How to price CDs -- Musicians MUST READ

Joel Spolsky is one of the brightest minds in the software industry. So bright that his light is shining on the music industry, and musicians should take note! His insights on why the recording industry wants different prices for different songs on iTunes is are brilliant.

The skinny is this; if you see two songs on iTunes, one costs $0.99 and the other $2.49, which one would you think is the crappy song and which one is the good song? The $2.49 song must be the good one, right? You get what you pay for, after all. But wait! Who set these prices? The recording industry, that's who. And should we trust them any farther than we can throw their evil butts? NO! Why should they get to decide what is good? They already get to decide what gets played on the radio, and look how good that is.

Joel asserts that the reason the recording industry wants to set the prices is to have a stronger bargaining position when negotiating contracts with musicians. They want to be able to threaten releasing your songs as $0.99 songs (thus indicating that they're crap) in order to get you to "behave". "Behave" means accept less money, produce the music they want you to, bend to their will and clean the toilets on your way out.

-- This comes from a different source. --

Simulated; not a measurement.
{"material": "amorphous CaMgO₂ on monolayer MoS₂", "family": "amorphous insulators on monolayer channels", "design": {"channel": "MoS2", "host": "Ca", "guest": "Mg", "share": 0.5, "nitrogen": 0}, "what": "one cell of amorphous CaMgO₂", "formula": "Ca30Mg30O60", "method": "Quenched from the melt with the learned potential PET-MAD, which also gave the vibrations, and relaxed with its cell in r²SCAN (our DFT code). The gap with vibrations is from one snapshot, so its difference from the gap at rest is noisy. A gap is at Γ. It passes over one filled level for every 20 anions, and up to as many empty ones that are spread over fewer than ten atoms. The optical permittivity is from r²SCAN in VASP.", "check_against_measurements": {"summary": "This method failed its check, against 20 barriers for holes by photoemission on MoS₂ and WS₂ of one or more layers. A change of insulator was 1.31 eV off (root mean square), where 0.5 was allowed and predicting no change gives 1.28. The values were 1.0 eV off, and the worst, one each of TiO₂ and ZnO, 2.5 eV. Three changes of channel on silica were 0.95 eV off, against 0.57. Six conduction edges by internal photoemission were from 0.4 eV too low to 1.4 eV too high. These figures are from before hydrogen was tethered to the anions in the melt. The channel's gap, which the barrier for electrons subtracts, is unchecked, as are the density, the permittivity and the bonds.", "properties": {}}, "caveats": ["By our own rule, a cell is partly crystallised if its cations' strongest Bragg peak is over half a perfect crystal's. Glassy ones have 0.15 to 0.4 of it, and some lie between.", "The hybrid's gaps of these glasses can miss those of real films by about 2 eV either way. Silica's is 9.9 eV against a measured 8.9 (Afanas'ev and Stesmans, 2000)."], "quench_ps": 13.8, "partly_crystallised": false, "density_g_cm3": 2.877, "optical_permittivity_zz": 3.105, "gap_ev": {"r2scan": 3.099, "hse06": 4.039, "dielectric_dependent_pbe0": 5.401, "dielectric_dependent_pbe0_with_vibrations": 5.407}, "cations": {"Ca": {"anions_around": 5.6, "median_bond_angstrom": 2.374}, "Mg": {"anions_around": 4.167, "median_bond_angstrom": 1.99}}, "largest_force_left_ev_angstrom": 0.032, "structure_from_learned_potential": {"lattice_angstrom": [[11.902, 0.0, 0.0], [0.0, 11.902, 0.0], [0.0, 0.0, 11.902]], "sites_fractional": [["O", 0.432, 0.4017, 0.8388], ["O", 0.6185, 0.2184, 0.7882], ["Mg", 0.1147, 0.6153, 0.7804], ["O", 0.1275, 0.9855, 0.2675], ["O", 0.6034, 0.9704, 0.7668], ["Ca", 0.9765, 0.78, 0.6615], ["Ca", 0.1534, 0.5761, 0.5472], ["O", 0.7248, 0.8121, 0.1933], ["Mg", 0.795, 0.768, 0.4749], ["Mg", 0.7313, 0.9237, 0.3118], ["O", 0.4218, 0.9973, 0.2986], ["O", 0.2935, 0.8268, 0.1532], ["Ca", 0.4195, 0.2892, 0.0049], ["O", 0.5125, 0.9083, 0.0074], ["Ca", 0.8827, 0.0155, 0.5519], ["Mg", 0.2597, 0.9822, 0.3761], ["Ca", 0.4208, 0.1707, 0.4614], ["O", 0.5455, 0.4598, 0.6047], ["Mg", 0.8689, 0.7509, 0.1452], ["Ca", 0.3602, 0.7256, 0.0088], ["Ca", 0.5739, 0.52, 0.8249], ["Mg", 0.1193, 0.1204, 0.5139], ["Ca", 0.3492, 0.696, 0.7316], ["Ca", 0.8953, 0.5249, 0.8526], ["Ca", 0.1378, 0.8639, 0.8429], ["O", 0.849, 0.3715, 0.9965], ["O", 0.9657, 0.1708, 0.4354], ["O", 0.3637, 0.3513, 0.5043], ["Ca", 0.794, 0.9581, 0.8045], ["O", 0.8762, 0.8798, 0.0227], ["Mg", 0.0302, 0.1303, 0.7538], ["O", 0.1811, 0.3376, 0.2817], ["O", 0.3665, 0.1177, 0.1007], ["Mg", 0.9773, 0.0592, 0.3014], ["O", 0.084, 0.3848, 0.5099], ["Ca", 0.1017, 0.366, 0.7129], ["Mg", 0.3932, 0.954, 0.1274], ["O", 0.3012, 0.9327, 0.7295], ["O", 0.5563, 0.2621, 0.3624], ["O", 0.8232, 0.5922, 0.2567], ["Ca", 0.772, 0.2258, 0.1001], ["Ca", 0.0775, 0.6335, 0.0255], ["Mg", 0.1995, 0.4362, 0.1584], ["Ca", 0.524, 0.1371, 0.2165], ["O", 0.4552, 0.1252, 0.6341], ["Mg", 0.4694, 0.2656, 0.7543], ["O", 0.5361, 0.7517, 0.6747], ["O", 0.8828, 0.9344, 0.3743], ["O", 0.2668, 0.5778, 0.1091], ["O", 0.9801, 0.1691, 0.1718], ["Ca", 0.9901, 0.3186, 0.2882], ["O", 0.7265, 0.7771, 0.8431], ["Mg", 0.6202, 0.1118, 0.6676], ["Ca", 0.5487, 0.6428, 0.5178], ["Mg", 0.8938, 0.5617, 0.556], ["O", 0.808, 0.8533, 0.6164], ["O", 0.9971, 0.7219, 0.8424], ["O", 0.3631, 0.6106, 0.5556], ["Mg", 0.4797, 0.8615, 0.3677], ["O", 0.188, 0.6705, 0.3697], ["Ca", 0.2739, 0.4855, 0.9085], ["Ca", 0.6272, 0.6745, 0.2617], ["O", 0.4364, 0.7083, 0.3222], ["Mg", 0.7003, 0.7512, 0.6837], ["O", 0.6024, 0.4971, 0.3492], ["O", 0.7838, 0.3461, 0.2579], ["O", 0.0554, 0.1793, 0.9045], ["O", 0.7382, 0.6281, 0.5702], ["O", 0.0281, 0.4694, 0.1596], ["O", 0.141, 0.964, 0.0001], ["Mg", 0.2891, 0.6833, 0.2348], ["O", 0.5785, 0.2841, 0.1083], ["O", 0.2354, 0.3259, 0.0385], ["O", 0.1173, 0.957, 0.5003], ["Ca", 0.7385, 0.1916, 0.3868], ["Ca", 0.0367, 0.3319, 0.0054], ["Mg", 0.7679, 0.4773, 0.3587], ["O", 0.7231, 0.109, 0.5473], ["Ca", 0.7046, 0.9425, 0.0676], ["O", 0.9498, 0.6896, 0.4677], ["O", 0.8756, 0.6273, 0.0242], ["O", 0.9782, 0.9745, 0.7415], ["O", 0.9985, 0.5534, 0.6753], ["Mg", 0.6138, 0.3666, 0.2425], ["Ca", 0.0173, 0.6026, 0.2988], ["Ca", 0.9659, 0.0469, 0.0091], ["O", 0.767, 0.0941, 0.9538], ["Mg", 0.8631, 0.7545, 0.9248], ["Ca", 0.4728, 0.9225, 0.6376], ["Ca", 0.2284, 0.1277, 0.9579], ["Ca", 0.79, 0.2759, 0.8302], ["O", 0.2243, 0.6892, 0.8894], ["O", 0.7433, 0.4571, 0.7719], ["O", 0.7011, 0.0684, 0.2336], ["Mg", 0.5649, 0.8122, 0.8615], ["Ca", 0.2085, 0.1667, 0.2129], ["Mg", 0.3098, 0.0986, 0.7163], ["O", 0.0803, 0.481, 0.8918], ["Ca", 0.5474, 0.0789, 0.9051], ["O", 0.478, 0.6701, 0.8825], ["O", 0.3496, 0.8742, 0.4838], ["Mg", 0.8614, 0.492, 0.1178], ["Mg", 0.5126, 0.3987, 0.4511], ["O", 0.9357, 0.2546, 0.6973], ["Ca", 0.0478, 0.8322, 0.3756], ["Mg", 0.7074, 0.4615, 0.6168], ["O", 0.8244, 0.4177, 0.5011], ["O", 0.1643, 0.7414, 0.6555], ["Mg", 0.9385, 0.3029, 0.5428], ["Mg", 0.2206, 0.8822, 0.5971], ["O", 0.1679, 0.1665, 0.6655], ["O", 0.378, 0.1658, 0.8521], ["Mg", 0.3749, 0.4634, 0.6273], ["Mg", 0.3246, 0.7145, 0.4447], ["Mg", 0.1393, 0.8809, 0.1396], ["O", 0.2394, 0.5046, 0.7153], ["O", 0.2435, 0.1495, 0.4095], ["Mg", 0.2188, 0.3227, 0.4356], ["O", 0.0342, 0.7538, 0.1859], ["O", 0.6387, 0.814, 0.4098]]}, "structure_after_r2scan": {"lattice_angstrom": [[11.766, -0.053, 0.257], [-0.053, 11.696, -0.11], [0.257, -0.11, 12.135]], "sites_fractional": [["O", 0.4422, 0.4029, 0.8591], ["O", 0.6273, 0.2216, 0.7783], ["Mg", 0.1146, 0.6111, 0.7808], ["O", 0.1257, 0.985, 0.2778], ["O", 0.6039, 0.9737, 0.758], ["Ca", 0.9827, 0.7965, 0.67], ["Ca", 0.1503, 0.5736, 0.5489], ["O", 0.7113, 0.8185, 0.1997], ["Mg", 0.8028, 0.7729, 0.4744], ["Mg", 0.7227, 0.9301, 0.32], ["O", 0.4332, 0.9934, 0.2869], ["O", 0.2922, 0.8335, 0.1554], ["Ca", 0.4214, 0.2942, 0.0142], ["O", 0.5151, 0.9154, 0.0013], ["Ca", 0.8723, 0.0262, 0.5396], ["Mg", 0.2751, 0.9818, 0.3543], ["Ca", 0.4227, 0.1704, 0.4663], ["O", 0.5422, 0.4506, 0.6065], ["Mg", 0.8641, 0.7542, 0.1568], ["Ca", 0.3586, 0.7275, 0.0088], ["Ca", 0.579, 0.5252, 0.8307], ["Mg", 0.124, 0.1143, 0.5189], ["Ca", 0.3509, 0.7015, 0.7315], ["Ca", 0.8938, 0.5278, 0.8593], ["Ca", 0.1431, 0.86, 0.8508], ["O", 0.8469, 0.3728, 0.9948], ["O", 0.9458, 0.1719, 0.4157], ["O", 0.3597, 0.3542, 0.4953], ["Ca", 0.7917, 0.9647, 0.7984], ["O", 0.8782, 0.8813, 0.0396], ["Mg", 0.0353, 0.1121, 0.7482], ["O", 0.1762, 0.3412, 0.2823], ["O", 0.365, 0.1236, 0.1047], ["Mg", 0.967, 0.0533, 0.2902], ["O", 0.0886, 0.364, 0.523], ["Ca", 0.1079, 0.3569, 0.7151], ["Mg", 0.3967, 0.9586, 0.1206], ["O", 0.3118, 0.9239, 0.7231], ["O", 0.5565, 0.266, 0.3594], ["O", 0.8227, 0.6047, 0.264], ["Ca", 0.7718, 0.2273, 0.0971], ["Ca", 0.0727, 0.6343, 0.0258], ["Mg", 0.1955, 0.4378, 0.158], ["Ca", 0.5254, 0.1431, 0.2161], ["O", 0.4571, 0.1339, 0.635], ["Mg", 0.4749, 0.2722, 0.7599], ["O", 0.5405, 0.7524, 0.6773], ["O", 0.8776, 0.9213, 0.3728], ["O", 0.2661, 0.5798, 0.1078], ["O", 0.9872, 0.1657, 0.1623], ["Ca", 0.9832, 0.3164, 0.2815], ["O", 0.7302, 0.7826, 0.844], ["Mg", 0.6212, 0.115, 0.6579], ["Ca", 0.5555, 0.6447, 0.521], ["Mg", 0.8949, 0.5599, 0.5665], ["O", 0.8138, 0.86, 0.6184], ["O", 0.9955, 0.7153, 0.8464], ["O", 0.3661, 0.615, 0.5523], ["Mg", 0.4815, 0.8596, 0.3599], ["O", 0.1869, 0.6713, 0.3701], ["Ca", 0.2749, 0.4862, 0.9078], ["Ca", 0.624, 0.6725, 0.2634], ["O", 0.434, 0.7075, 0.3122], ["Mg", 0.7061, 0.752, 0.6859], ["O", 0.6044, 0.503, 0.3574], ["O", 0.787, 0.36, 0.2511], ["O", 0.0562, 0.1911, 0.8865], ["O", 0.7394, 0.6256, 0.574], ["O", 0.0246, 0.4702, 0.158], ["O", 0.1456, 0.9688, 0.0058], ["Mg", 0.2869, 0.6873, 0.2326], ["O", 0.581, 0.2937, 0.112], ["O", 0.2311, 0.3257, 0.0393], ["O", 0.0833, 0.9517, 0.5355], ["Ca", 0.7374, 0.1991, 0.3822], ["Ca", 0.0346, 0.3338, 0.0042], ["Mg", 0.7705, 0.4868, 0.3655], ["O", 0.6934, 0.086, 0.5168], ["Ca", 0.7025, 0.9438, 0.0724], ["O", 0.9554, 0.6835, 0.474], ["O", 0.8677, 0.6297, 0.0313], ["O", 0.9854, 0.9599, 0.79], ["O", 0.0014, 0.5384, 0.6781], ["Mg", 0.6168, 0.3745, 0.2451], ["Ca", 0.0171, 0.6061, 0.2979], ["Ca", 0.9671, 0.0424, 0.9904], ["O", 0.7603, 0.0953, 0.9508], ["Mg", 0.8625, 0.761, 0.9328], ["Ca", 0.4877, 0.9207, 0.6226], ["Ca", 0.2269, 0.1379, 0.9595], ["Ca", 0.7953, 0.2721, 0.8282], ["O", 0.2254, 0.6876, 0.8907], ["O", 0.75, 0.4549, 0.7677], ["O", 0.7075, 0.0759, 0.2326], ["Mg", 0.5636, 0.8195, 0.8565], ["Ca", 0.2005, 0.1669, 0.2102], ["Mg", 0.3186, 0.0934, 0.7217], ["O", 0.0792, 0.4794, 0.8927], ["Ca", 0.554, 0.0838, 0.9005], ["O", 0.4784, 0.6749, 0.8813], ["O", 0.342, 0.8795, 0.4732], ["Mg", 0.8569, 0.492, 0.1237], ["Mg", 0.5122, 0.4003, 0.4508], ["O", 0.9178, 0.1951, 0.669], ["Ca", 0.0516, 0.8338, 0.3866], ["Mg", 0.7049, 0.4543, 0.619], ["O", 0.825, 0.4118, 0.4996], ["O", 0.166, 0.7382, 0.6585], ["Mg", 0.9373, 0.293, 0.5386], ["Mg", 0.2197, 0.8845, 0.5972], ["O", 0.1775, 0.1559, 0.666], ["O", 0.382, 0.166, 0.8556], ["Mg", 0.3721, 0.4648, 0.6168], ["Mg", 0.3255, 0.7116, 0.4398], ["Mg", 0.1357, 0.8852, 0.1433], ["O", 0.2442, 0.4976, 0.717], ["O", 0.2456, 0.1433, 0.4071], ["Mg", 0.2186, 0.3181, 0.4293], ["O", 0.0344, 0.7546, 0.1886], ["O", 0.6315, 0.8129, 0.4198]]}, "run_times": ["r²SCAN and HSE06 on the channel in our DFT code, 2 runs (3 to 12 atoms): 8 to 30 s each on 16 vCPUs (AMD EPYC, Intel Xeon).", "melt, quench and vibrations of the glass with PET-MAD, 6 runs (120 atoms): 2,224 to 3,639 s each on 4 vCPUs (AMD EPYC).", "r²SCAN relaxation of the glass in our DFT code, 6 runs (120 atoms): 100 to 439 s each on 16 vCPUs (AMD EPYC, Intel Xeon).", "levels of the glass in our DFT code, once with HSE06 and twice with dielectric-dependent PBE0, 6 runs (120 atoms): 294 to 620 s each on 16 vCPUs (AMD EPYC).", "melt and quench of the film with PET-MAD, 16 runs (144 atoms): 1,894 to 3,994 s each on 4 vCPUs (AMD EPYC).", "relaxation of the sheet on the film with PET-MAD and D3, 16 runs (180 atoms): 524 to 746 s each on 4 vCPUs (AMD EPYC).", "r²SCAN+rVV10 relaxation of the stack in our DFT code, 16 runs (180 atoms): 77 to 166 s each on 16 vCPUs (AMD EPYC)."]}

To add to the arguments Joel puts forward, I want to mention that I think instead of fighting piracy of CDs with horrible rootkit software (like Sony/BMG), which only ruins your computer and your enjoyment of the product you bought, they should just sell the damn things for less.

CDs, as individual products, are not expensive to manufacture. How many CDs would you own in your collection if they cost $4-5 apiece? I'd own thousands. In fact, I think most people would spend just as much $$$ or more on CDs if they were cheaper. Plus, there would be virtually no incentive to acquire music illegally by downloading it from the internet. Downloading music from filesharing services is too much work, too much risk, and what you get in the end isn't nearly as nice as the real thing. I for one don't want to download files from the internet when I can get a shiny professional looking product from Amazon.com.

I like having the CDs. Sure, I then burn, rip and copy them onto my computer, but only as a way of archiving them and not having to change the CD in the player while I work, or to make custom playlists. This is perfectly legal, and it is how the people I know want to use the product. They want to be able to afford massive collections, and then be able to use them freely. Nobody I know really wants to build their collection by downloading illicit copies.

So message to the recording industry: shove your rootkits up your /dev/null, lower the prices of CDs, and quit trying to bully the artists. Dinosaurs huddle in the corner together... the world is ready for the next generation of media companies who actually get it.